PROBLEM TO WORK ON: Print, exactly as they stand, the lines from the start of the listing to the line containing "[r2SCAN] Ag4Ga3 (No.", inclusive.

DATA FOR THIS TASK:
[SOGGA] RhNi5In3Sn3 (Pmm2), neutral Sn vacancy (next to 3 In, 4 Ni and 2 Rh), 24-atom cell: density of states within about 0.4 eV of the Fermi level = 0.539 states/eV per atom
[GFN1-xTB (tight binding)] SnSiGe4C2 (No. 6): density of states within about 0.4 eV of the Fermi level = 0.252 states/eV per atom
[r2SCAN+SOC] La3Pd (No. 63): density of states within about 0.4 eV of the Fermi level = 1.274 states/eV per atom
[r2SCAN+D3(BJ)] Sn3PtS5Te3 (No. 8), Bi(Sn) defect (site 1 of 3), substituted fraction x = 1/6: density of states within about 0.4 eV of the Fermi level = 0.189 states/eV per atom
[PBEsol] Sc2SbS (R3m): density of states within about 0.4 eV of the Fermi level = 0.672 states/eV per atom
[LDA] Mn2AuS4 (No. 227): density of states within about 0.4 eV of the Fermi level = 0.627 states/eV per atom, spin polarisation near the Fermi level = -56.54 %, largest spin moment on one atom = 2.272 μB
[r2SCAN] Ag4Ga3 (No. 42): density of states within about 0.4 eV of the Fermi level = 0.321 states/eV per atom
[WC] BaCu2P4 (Fddd): density of states within about 0.4 eV of the Fermi level = 0.176 states/eV per atom
[LDA (VWN)] HfTiN2 (P-3m1), Ta substituting for Hf (site 2 of 2), 16.7% Ta: density of states within about 0.4 eV of the Fermi level = 0.377 states/eV per atom
[HSEsol] Au2Cu3InSn6 (No. 8), V(Sn)⁰ defect (next to 4 Cu), supercell size: 36 atoms: density of states within about 0.4 eV of the Fermi level = 0.333 states/eV per atom
[PBEsol] Y3Sc3RhPbSi (No. 174) (remark: doubtful: the average over energy may be far from the value at the Fermi level itself, and can even change the other way): density of states within about 0.4 eV of the Fermi level = 1.106 states/eV per atom
[r2SCAN] Ni2Cu3Al3 (No. 189): density of states within about 0.4 eV of the Fermi level = 0.291 states/eV per atom
[PBEsol] InGa5N5Sb (No. 156), As(N) defect (site 3 of 5), substituted fraction x = 1/15: density of states within about 0.4 eV of the Fermi level = 0.118 states/eV per atom
[OFR2] Pt4Cu2InGa (No. 139): density of states within about 0.4 eV of the Fermi level = 0.245 states/eV per atom
[r2SCAN] Nb3WAl2C2 (No. 156), P(C) defect (next to 6 Nb), substituted fraction x = 1/8: density of states within about 0.4 eV of the Fermi level = 0.385 states/eV per atom
[r2SCAN] BaPbTa2O6 (No. 123): density of states within about 0.4 eV of the Fermi level = 0.339 states/eV per atom
[r2SCAN+rVV10] MnCo7 (No. 225), V(Co)⁰ defect (next to 10 Co and 2 Mn), supercell size: 32 atoms: density of states within about 0.4 eV of the Fermi level = 0.719 states/eV per atom, spin polarisation near the Fermi level = -58.17 %, net spin moment of the cell = 62.36 μB, largest spin moment on one atom = 3.452 μB
[PBEsol] CrNi7 (No. 225): density of states within about 0.4 eV of the Fermi level = 1.562 states/eV per atom, spin polarisation near the Fermi level = -7.23 %, largest spin moment on one atom = 1.885 μB
[HSE12s] TiTaAl4 (No. 119), Sn(Al) defect (next to 8 Al and 4 Ti), substituted fraction x = 1/16: density of states within about 0.4 eV of the Fermi level = 0.408 states/eV per atom
[r2SCAN-L] Ag3Sb (P63/mmc): density of states within about 0.4 eV of the Fermi level = 0.287 states/eV per atom
[r2SCAN] MgPdGa (No. 187), Mg(Ga)⁰ defect, supercell size: 36 atoms: density of states within about 0.4 eV of the Fermi level = 0.300 states/eV per atom
[TPSS] Sc3Mn2IrSnGe2 (Amm2): density of states within about 0.4 eV of the Fermi level = 0.671 states/eV per atom, spin polarisation near the Fermi level = -24.00 %, largest spin moment on one atom = 3.275 μB
[r2SCAN] VNi2Si3 (R3m), neutral Ni vacancy (next to 5 Si and 3 V), 24-atom cell: density of states within about 0.4 eV of the Fermi level = 0.481 states/eV per atom
[r2SCAN-L] Li2MgIn (No. 225): density of states within about 0.4 eV of the Fermi level = 0.296 states/eV per atom
[HISS] BaCa2Mg9 (No. 12): density of states within about 0.4 eV of the Fermi level = 0.497 states/eV per atom
[HSEsol] barium silicide (BaSi2) (No. 166), Sr(Ba) defect, substituted fraction x = 1/8: density of states within about 0.4 eV of the Fermi level = 0.214 states/eV per atom
[OFR2] fcc elemental iron, Co(Fe) defect, dopant: Co, 12.5%: density of states within about 0.4 eV of the Fermi level = 1.132 states/eV per atom, spin polarisation near the Fermi level = -56.72 %, net spin moment of the cell = 19.84 μB, largest spin moment on one atom = 2.614 μB
[HSE06] V3C (No. 63), Ta(V) defect (15-fold site), substituted fraction x = 1/18: density of states within about 0.4 eV of the Fermi level = 0.345 states/eV per atom
[BEEF-vdW] ordered Sn0.125Ge0.25Si0.625 (No. 156), V(Sn)⁰ defect (next to 3 Ge and 1 Si), supercell size: 48 atoms: density of states within about 0.4 eV of the Fermi level = 0.142 states/eV per atom
[HSE06] Pd5AuIn3 (No. 193), V(Pd)⁰ defect (11-fold site), supercell size: 36 atoms: density of states within about 0.4 eV of the Fermi level = 0.293 states/eV per atom
[r2SCAN+rVV10] divanadium trioxide (V2O3) (No. 206): density of states within about 0.4 eV of the Fermi level = 0.476 states/eV per atom, spin polarisation near the Fermi level = 99.99 %, largest spin moment on one atom = 1.771 μB [lab value: ordered moment 0.4 μB (cubic bixbyite, for V, 4 K, neutron powder diffraction)]
[LDA] MgTi2CrIr2Al2 (No. 115): density of states within about 0.4 eV of the Fermi level = 0.502 states/eV per atom, largest spin moment on one atom = 1.137 μB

SOLUTION BELOW:
[SOGGA] RhNi5In3Sn3 (Pmm2), neutral Sn vacancy (next to 3 In, 4 Ni and 2 Rh), 24-atom cell: density of states within about 0.4 eV of the Fermi level = 0.539 states/eV per atom
[GFN1-xTB (tight binding)] SnSiGe4C2 (No. 6): density of states within about 0.4 eV of the Fermi level = 0.252 states/eV per atom
[r2SCAN+SOC] La3Pd (No. 63): density of states within about 0.4 eV of the Fermi level = 1.274 states/eV per atom
[r2SCAN+D3(BJ)] Sn3PtS5Te3 (No. 8), Bi(Sn) defect (site 1 of 3), substituted fraction x = 1/6: density of states within about 0.4 eV of the Fermi level = 0.189 states/eV per atom
[PBEsol] Sc2SbS (R3m): density of states within about 0.4 eV of the Fermi level = 0.672 states/eV per atom
[LDA] Mn2AuS4 (No. 227): density of states within about 0.4 eV of the Fermi level = 0.627 states/eV per atom, spin polarisation near the Fermi level = -56.54 %, largest spin moment on one atom = 2.272 μB
[r2SCAN] Ag4Ga3 (No. 42): density of states within about 0.4 eV of the Fermi level = 0.321 states/eV per atom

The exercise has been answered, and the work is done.